## Work required
Every line in the listing below from the one with "r2SCAN, from the" through the one with "DD-r2SCANH with spin-orbit" is to be reproduced exactly, both ends included; leave out the rest.
┌──
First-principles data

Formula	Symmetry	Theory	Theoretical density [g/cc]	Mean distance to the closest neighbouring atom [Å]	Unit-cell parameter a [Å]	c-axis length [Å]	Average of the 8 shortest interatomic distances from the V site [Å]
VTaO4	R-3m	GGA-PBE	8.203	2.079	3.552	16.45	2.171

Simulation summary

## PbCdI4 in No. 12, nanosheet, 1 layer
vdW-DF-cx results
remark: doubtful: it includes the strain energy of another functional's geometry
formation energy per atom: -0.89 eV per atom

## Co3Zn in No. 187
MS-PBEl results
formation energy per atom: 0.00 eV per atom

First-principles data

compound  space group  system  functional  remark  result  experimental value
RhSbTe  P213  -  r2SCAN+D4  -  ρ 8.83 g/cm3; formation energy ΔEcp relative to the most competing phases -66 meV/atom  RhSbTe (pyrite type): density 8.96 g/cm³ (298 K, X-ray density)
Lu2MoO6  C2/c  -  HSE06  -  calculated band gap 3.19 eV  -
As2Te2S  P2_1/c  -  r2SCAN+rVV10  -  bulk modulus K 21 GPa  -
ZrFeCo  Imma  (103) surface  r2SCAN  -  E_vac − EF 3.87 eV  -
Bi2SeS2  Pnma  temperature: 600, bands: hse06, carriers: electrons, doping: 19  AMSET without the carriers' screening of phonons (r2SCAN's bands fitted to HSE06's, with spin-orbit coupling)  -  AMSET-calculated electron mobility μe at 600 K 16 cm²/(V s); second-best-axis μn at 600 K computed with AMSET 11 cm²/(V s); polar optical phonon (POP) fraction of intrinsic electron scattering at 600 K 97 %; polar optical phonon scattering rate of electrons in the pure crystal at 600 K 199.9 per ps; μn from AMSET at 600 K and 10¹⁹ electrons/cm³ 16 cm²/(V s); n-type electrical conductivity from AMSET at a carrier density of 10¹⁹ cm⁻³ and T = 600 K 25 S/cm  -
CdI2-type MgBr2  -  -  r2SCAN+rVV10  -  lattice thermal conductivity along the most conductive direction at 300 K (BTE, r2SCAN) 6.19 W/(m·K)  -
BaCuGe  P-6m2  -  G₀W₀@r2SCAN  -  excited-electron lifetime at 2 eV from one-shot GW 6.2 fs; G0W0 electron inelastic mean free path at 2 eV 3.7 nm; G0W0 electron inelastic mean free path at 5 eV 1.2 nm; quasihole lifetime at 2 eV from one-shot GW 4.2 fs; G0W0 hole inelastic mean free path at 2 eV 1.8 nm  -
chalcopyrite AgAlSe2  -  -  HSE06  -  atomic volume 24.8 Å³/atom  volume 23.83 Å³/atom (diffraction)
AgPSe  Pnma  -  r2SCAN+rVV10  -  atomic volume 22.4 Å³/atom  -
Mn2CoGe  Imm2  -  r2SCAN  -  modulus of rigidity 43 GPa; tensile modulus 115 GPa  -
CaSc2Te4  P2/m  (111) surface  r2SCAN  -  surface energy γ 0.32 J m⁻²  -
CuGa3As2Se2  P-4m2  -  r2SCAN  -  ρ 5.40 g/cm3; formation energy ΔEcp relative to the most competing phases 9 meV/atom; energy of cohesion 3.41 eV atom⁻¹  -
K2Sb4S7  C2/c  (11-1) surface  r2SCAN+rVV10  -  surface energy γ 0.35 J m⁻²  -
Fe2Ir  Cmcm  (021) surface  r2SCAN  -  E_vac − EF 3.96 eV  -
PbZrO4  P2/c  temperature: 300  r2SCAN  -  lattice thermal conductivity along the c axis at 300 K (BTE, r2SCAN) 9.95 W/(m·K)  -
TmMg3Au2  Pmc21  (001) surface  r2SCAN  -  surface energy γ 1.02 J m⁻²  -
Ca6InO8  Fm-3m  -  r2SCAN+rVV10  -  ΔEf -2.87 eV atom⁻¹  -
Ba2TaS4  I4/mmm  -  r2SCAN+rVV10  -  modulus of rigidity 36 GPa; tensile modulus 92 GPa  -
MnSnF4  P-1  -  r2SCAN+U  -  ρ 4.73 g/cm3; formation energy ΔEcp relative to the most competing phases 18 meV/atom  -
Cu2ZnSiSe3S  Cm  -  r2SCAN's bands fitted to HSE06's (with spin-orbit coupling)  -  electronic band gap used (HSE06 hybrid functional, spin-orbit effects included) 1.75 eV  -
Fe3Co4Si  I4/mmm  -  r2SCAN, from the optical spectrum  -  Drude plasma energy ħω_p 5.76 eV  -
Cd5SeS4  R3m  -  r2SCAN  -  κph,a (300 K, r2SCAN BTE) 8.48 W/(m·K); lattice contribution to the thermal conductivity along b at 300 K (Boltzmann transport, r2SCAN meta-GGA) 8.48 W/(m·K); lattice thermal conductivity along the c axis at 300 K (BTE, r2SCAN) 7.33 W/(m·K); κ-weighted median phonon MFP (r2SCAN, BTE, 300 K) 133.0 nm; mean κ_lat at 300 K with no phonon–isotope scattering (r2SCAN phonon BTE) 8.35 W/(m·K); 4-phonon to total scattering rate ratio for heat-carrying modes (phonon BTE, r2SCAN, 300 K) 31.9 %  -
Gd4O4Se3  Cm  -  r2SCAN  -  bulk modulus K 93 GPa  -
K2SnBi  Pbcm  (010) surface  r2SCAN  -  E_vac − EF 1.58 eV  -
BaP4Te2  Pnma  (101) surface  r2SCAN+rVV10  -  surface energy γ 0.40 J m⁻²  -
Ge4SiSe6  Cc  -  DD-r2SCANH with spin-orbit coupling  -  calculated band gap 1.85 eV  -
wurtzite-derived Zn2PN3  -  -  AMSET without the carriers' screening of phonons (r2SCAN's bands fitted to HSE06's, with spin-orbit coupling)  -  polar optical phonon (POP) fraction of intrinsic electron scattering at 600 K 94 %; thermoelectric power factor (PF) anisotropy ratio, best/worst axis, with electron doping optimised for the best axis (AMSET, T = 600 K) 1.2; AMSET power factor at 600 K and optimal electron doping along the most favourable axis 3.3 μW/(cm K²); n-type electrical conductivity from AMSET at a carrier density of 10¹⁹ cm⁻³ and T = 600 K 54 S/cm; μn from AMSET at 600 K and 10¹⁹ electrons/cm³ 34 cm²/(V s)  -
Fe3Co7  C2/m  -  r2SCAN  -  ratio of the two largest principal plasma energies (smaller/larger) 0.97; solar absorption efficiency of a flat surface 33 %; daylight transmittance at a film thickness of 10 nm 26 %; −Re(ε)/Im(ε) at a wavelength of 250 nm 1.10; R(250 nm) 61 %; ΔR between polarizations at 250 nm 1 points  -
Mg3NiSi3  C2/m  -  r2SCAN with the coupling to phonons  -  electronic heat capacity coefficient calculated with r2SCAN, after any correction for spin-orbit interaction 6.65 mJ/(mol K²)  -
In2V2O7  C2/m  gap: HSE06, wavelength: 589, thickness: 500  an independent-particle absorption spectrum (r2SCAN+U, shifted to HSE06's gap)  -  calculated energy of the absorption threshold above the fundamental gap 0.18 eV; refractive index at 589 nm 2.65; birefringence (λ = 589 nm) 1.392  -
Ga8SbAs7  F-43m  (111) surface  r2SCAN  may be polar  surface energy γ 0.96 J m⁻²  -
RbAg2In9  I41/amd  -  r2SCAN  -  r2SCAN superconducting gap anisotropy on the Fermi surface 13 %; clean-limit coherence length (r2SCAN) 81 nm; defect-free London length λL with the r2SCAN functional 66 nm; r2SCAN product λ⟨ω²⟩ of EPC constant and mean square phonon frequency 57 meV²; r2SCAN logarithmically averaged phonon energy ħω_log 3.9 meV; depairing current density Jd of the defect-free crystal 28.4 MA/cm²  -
└──
## Solution to this problem
Fe3Co4Si  I4/mmm  -  r2SCAN, from the optical spectrum  -  Drude plasma energy ħω_p 5.76 eV  -
Cd5SeS4  R3m  -  r2SCAN  -  κph,a (300 K, r2SCAN BTE) 8.48 W/(m·K); lattice contribution to the thermal conductivity along b at 300 K (Boltzmann transport, r2SCAN meta-GGA) 8.48 W/(m·K); lattice thermal conductivity along the c axis at 300 K (BTE, r2SCAN) 7.33 W/(m·K); κ-weighted median phonon MFP (r2SCAN, BTE, 300 K) 133.0 nm; mean κ_lat at 300 K with no phonon–isotope scattering (r2SCAN phonon BTE) 8.35 W/(m·K); 4-phonon to total scattering rate ratio for heat-carrying modes (phonon BTE, r2SCAN, 300 K) 31.9 %  -
Gd4O4Se3  Cm  -  r2SCAN  -  bulk modulus K 93 GPa  -
K2SnBi  Pbcm  (010) surface  r2SCAN  -  E_vac − EF 1.58 eV  -
BaP4Te2  Pnma  (101) surface  r2SCAN+rVV10  -  surface energy γ 0.40 J m⁻²  -
Ge4SiSe6  Cc  -  DD-r2SCANH with spin-orbit coupling  -  calculated band gap 1.85 eV  -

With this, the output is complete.